I'm looking for an appropriate test to assess significance of (dis)similarity between binary vectors. Working example in R: denote the values of 10 features of 5 products by 0 (no feature present) or 1 (product has this feature)
mtrx <- rbind(c(rep(1, 4), rep(0, 6)), c(0, rep(1, 4), rep(0, 5)), c(rep(0, 3), rep(1, 3), rep(0, 4)), c(rep(0, 6), rep(1, 4)), c(rep(0, 6), rep(1, 3), 0))
In my actual dataset the number of features is of the order of thousands and the number of 1s per product varies wildly. I'd like to (i) have a measure of assessing (dis)similarity of products and (ii) assessing how significant this is.
Many measures came to my mind: Hamming distance, MCC etc. For instance,
sum(mtrx[1, ] != mtrx[2, ]) # Hamming distance of products 1 and 2 is 2
To assess whether this is significant or not I tried permutation tests, for instance (null hypothesis is that they are the same)

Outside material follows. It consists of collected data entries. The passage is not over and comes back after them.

First-principles data

At the r2SCAN meta-GGA level, CdLa2MnO6 (R3) (R3 order with 71% unlike pairs) shows a volume of 14 Å³/atom.

According to PET-OMat-S (machine-learned potential), Ca2CuRh3 (R-3m) has a shear modulus (Hill average) of 46.82 GPa, a Young's modulus (Hill average) of 122.6 GPa, an elastic constant C11 of 188.2 GPa, an elastic constant C12 of 93.84 GPa, an elastic constant C13 of 59.86 GPa and an elastic constant C33 of 170.0 GPa.

At the v2-sregTM level, AuIr2Zr (P4/mmm, tetragonal) (under uniaxial strain of -2% in the [001] direction) shows a density of states within about 0.2 eV of the Fermi level of 0.731 states/eV per atom and a mean Fermi velocity of 3.493 10⁵ m/s.

According to DFT (PBEsol), AlGa3N2As2 (Pm, monoclinic) has a density of states within about 0.2 eV of the Fermi level of 0.052 states/eV per atom.

According to r2SCAN meta-GGA, Ga2Al5P4As3 (R3m) (+0.5% biaxial strain in the (10-10) plane) has a hole mass (harmonic mean over directions) of 0.312 m_e, an energy relative to the unstrained cell of 0.557 meV/atom and a mean in-plane stress, positive in tension of 0.859 GPa.

According to HSE06 hybrid DFT, ScHfTaO6 (P-31c) (-1.5% biaxial strain in the (0001) plane) has a strain normal to the (0001) plane of 1.710 %.

At the vdW-DF2 level, Pb7Se3Te4 (R-3m, rhombohedral) (under uniaxial strain of +1.6% in the [0001] direction) shows a hole mass (harmonic mean over directions) of 0.131 m_e.

At the MS-PBEl level, Bi3Ga7As2Sb2 (R3m, rhombohedral) (remark: doubtful: it includes the strain energy of another functional's geometry) shows a formation energy of -0.1 eV/atom.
{"formula": "Sc2Si3Ge", "sg": "Pm", "xc": "r²SCAN", "density of states within about 0.2 eV of the Fermi energy [states/eV per atom]": 0.354}
{"formula": "Co₄Ti₃V", "sg": "P4/mmm", "xc": "optPBE-vdW", "density of states within about 0.2 eV of the Fermi energy [states/eV per atom]": 1.007, "spin polarisation of the electronic states near the Fermi level [%]": 43.69, "largest local magnetic moment (spin contribution) [μB]": 1.104}
{"formula": "Cr₇Ta", "sg": "I4/mmm", "case": "pressurized to 6 GPa", "xc": "HSE", "density of states within about 0.2 eV of the Fermi energy [states/eV per atom]": 0.433, "Hill shear modulus [GPa]": 128.8, "polycrystalline Young's modulus (Hill) [GPa]": 337.6, "single-crystal elastic constant C11 [GPa]": 453.7, "single-crystal elastic constant C12 [GPa]": 268.7, "single-crystal elastic constant C13 [GPa]": 169.6}
{"formula": "Ta7Ni", "sg": "I4/mmm", "xc": "WC", "density of states within about 0.2 eV of the Fermi energy [states/eV per atom]": 0.739}
{"formula": "La₄OSc₂", "sg": "I4/mmm", "xc": "DFT-LDA", "density of states within about 0.2 eV of the Fermi energy [states/eV per atom]": 1.293}
{"formula": "Ag5Mg3", "sg": "C2/m", "case": "on the lattice of Ag5Ga3", "xc": "HSE", "density of states within about 0.2 eV of the Fermi energy [states/eV per atom]": 0.237}
{"formula": "CHfNTa", "sg": "P3m1", "xc": "OFR2", "density of states within about 0.2 eV of the Fermi energy [states/eV per atom]": 0.458}
{"formula": "Co3CuAl4", "sg": "P4/mmm", "case": "-1.2% uniaxial strain along [100]", "xc": "r²SCAN", "density of states within about 0.2 eV of the Fermi energy [states/eV per atom]": 0.349, "E_strained − E_unstrained [meV atom⁻¹]": 1.317, "applied uniaxial stress (σ > 0 for tension) [GPa]": -3.022}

Computed values

1. porous organosilicate glass (SiCOH) with two methyl groups to three Si (modelled as Si27C18O45H54), reaction Si-O + HF → Si-F + H-O of one molecule with one Si-O bond, at one 1.62 Å bond picked as typical, with the attacked Si bonded to 3 O and 1 C, and the leaving O to 2 Si at an angle of 139° to the bond: rev-vdW-DF2 on r2SCAN+rVV10 geometries (remark: not checked against measurements; the glass is a bond-switching model) energy of the pre-reaction complex relative to the gas-phase molecule and the bare glass -0.46 eV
Calculated properties

[r²SCAN] Dy2Ni3P3O in No. 129: K_0 = 132 GPa
[r²SCAN] ReRu2Al3Ge2 in P4/mmm, (001) surface: surface formation energy = 1.6 J m⁻²
[r²SCAN] FeScI (iron scandium iodide) in No. 216, nonmagnetic calculation: calculated bandgap energy = 0.5 eV
[r²SCAN] Cs3KRe2N6 in Cm: modulus of rigidity = 14 GPa, E = 35 GPa
[r²SCAN+rVV10] Mo4BS8Br3 in No. 174: K_0 = 35 GPa
[a learned potential, on a structure that the potential relaxed and DFT didn't] PbZr4S7 (lead zirconium sulfide) in No. 166: MLIP-relaxed volume (no DFT relaxation) = 22.17 Å^3/atom, formation energy from a machine-learning potential on its own relaxed structure without DFT relaxation = -1.573 eV atom⁻¹, ΔE_MLIP vs. competing phases (MLIP-relaxed, not DFT-relaxed) = 70 meV per atom
[Boltzmann equation in r²SCAN+U+rVV10, with Cu's mass set to 6.9] delafossite CuCoO2 in No. 166, temperature: 300, mass of: Cu, mass: 6.9: Tr(κ_ph)/3 at T = 300 K from the phonon Boltzmann equation at the r2SCAN+U level, with one atomic species assigned a different mass = 127.81 W/m·K, largest principal value of the r2SCAN+U BTE lattice thermal conductivity tensor at 300 K after mass substitution on one element = 137.39 W/m·K, minimum over directions of the lattice thermal conductivity κ_l at 300 K from r2SCAN+U Boltzmann transport with mass substitution on one element = 108.65 W/m·K, max/min anisotropy of κ_lat at 300 K from the r2SCAN+U phonon BTE with mass substitution on one element = 1.26, average isotopically pure lattice thermal conductivity at 300 K (BTE, r2SCAN+U, atomic mass of one element modified) = 128.19 W/m·K, average phonon linewidth-to-frequency ratio at 300 K from the r2SCAN+U Boltzmann transport equation with the mass of one element modified = 0.70 %
[HSE] Ag5Ta3F20 (silver tantalum fluoride) in No. 35: cell volume per atom = 16 Å^3/atom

amorphous InGaZnO4 of low density (4.75 g/cm³), O atom (bonded to 1 In and 2 Zn; 2.94 Å from the defect) at interstitial H (charge -1; as H on metal; nearest metals Zn at 1.7 Å, In at 1.9 Å, In at 3.4 Å, Zn at 3.5 Å and Ga at 3.5 Å) / r²SCAN (remark: not checked against measurements; a learned potential made the glass; usually not the lowest form at this charge; includes a lasting rearrangement of the glass; without the cell's charged background, about 0.2 eV higher per unit of positive charge; with the core hole its sign may differ) / initial-state contribution to the O 1s binding energy shift from the average over O atoms in the defect-free film -0.82 eV / initial-state ΔBE(O 1s) vs. the same atom without the defect -0.42 eV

Calculated properties

Experimentally, V2O5 (Pmmn) has a bulk modulus of 50 GPa.
Task: estimate the r2SCAN+rVV10 result for beta-vanadium(V) oxide (P2₁/m).
Answer: bulk modulus K 65 GPa

Task: estimate the r2SCAN+rVV10 result for EuBeSi (P6₃/mmc).
Answer: bulk modulus K 68 GPa

Task: estimate the r2SCAN meta-GGA result for TaNiSi (Pnma).
Answer: bulk modulus K 238 GPa

Task: estimate the r2SCAN meta-GGA result for SrZnBi₂ (I4/mmm).
Answer: bulk modulus K 37 GPa

Q: What does r2SCAN meta-GGA give for LiLuS2 (C2)?
A: The bulk modulus K is 60 GPa.

Task: estimate the r2SCAN meta-GGA result for Li3Mg2Zr2B2 (P-6m2).
Answer: bulk modulus K 44 GPa

Task: estimate the r2SCAN meta-GGA result for LaNiAl₂ (Cmcm).
Answer: bulk modulus K 82 GPa

Task: estimate the DFT (PBE) result for VCr₂Si₆ (I4/mmm).
Answer: bulk modulus K 187 GPa

Task: estimate the r2SCAN meta-GGA result for MgCo₂O₄ (magnesium cobaltite) (Fd3̄m).
Answer: bulk modulus K 215 GPa

Task: estimate the r2SCAN+rVV10 result for LiEuSb (P6₃/mmc).
Answer: bulk modulus K 38 GPa

Q: What does r2SCAN meta-GGA give for PdCuAu (I4mm)?
A: The bulk modulus K is 168 GPa.

Task: estimate the DFT (PBE) result for Gd₂YbMg₂ (I4/mmm).
Answer: bulk modulus K 32 GPa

Calculated properties

## XA-type Fe2CoSi
DFT-r2SCAN results
rigidity modulus: 112 GPa
tensile modulus: 287 GPa

## La2Fe2Co15 (R-3m, no. 166)
DFT-r2SCAN results
rigidity modulus: 47 GPa
tensile modulus: 127 GPa

## gamma-Be2(BO3)F
DFT-r2SCAN results
rigidity modulus: 56 GPa
tensile modulus: 147 GPa

## Zr5CrSb2 (I4/mcm)
DFT-r2SCAN results
rigidity modulus: 56 GPa
tensile modulus: 144 GPa

## CoTaTe2 (P21/c, no. 14)
r2SCAN+rVV10 results
rigidity modulus: 20 GPa
tensile modulus: 51 GPa

## L12 CoNi3
DFT-r2SCAN results
rigidity modulus: 92 GPa
tensile modulus: 241 GPa

## SmVSb3 (Pbcm, no. 57)
DFT-PBEsol results
rigidity modulus: 50 GPa
tensile modulus: 125 GPa

## HfZrMn4 (P63mc, no. 186)
DFT-r2SCAN results
rigidity modulus: 85 GPa
tensile modulus: 193 GPa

sim <- replicate(10000, sample(c(mtrx[1, ], mtrx[2, ]))) sum(colSums(sim[1:10, ] != sim[11:20, ]) >= 2 )/ 10000
In my real dataset almost all "p-values" I obtain this way are zero, since it's impossible to create all possible permutations. How could I add a confidence interval to the calculated p-value? Is there a better way to do the whole thing?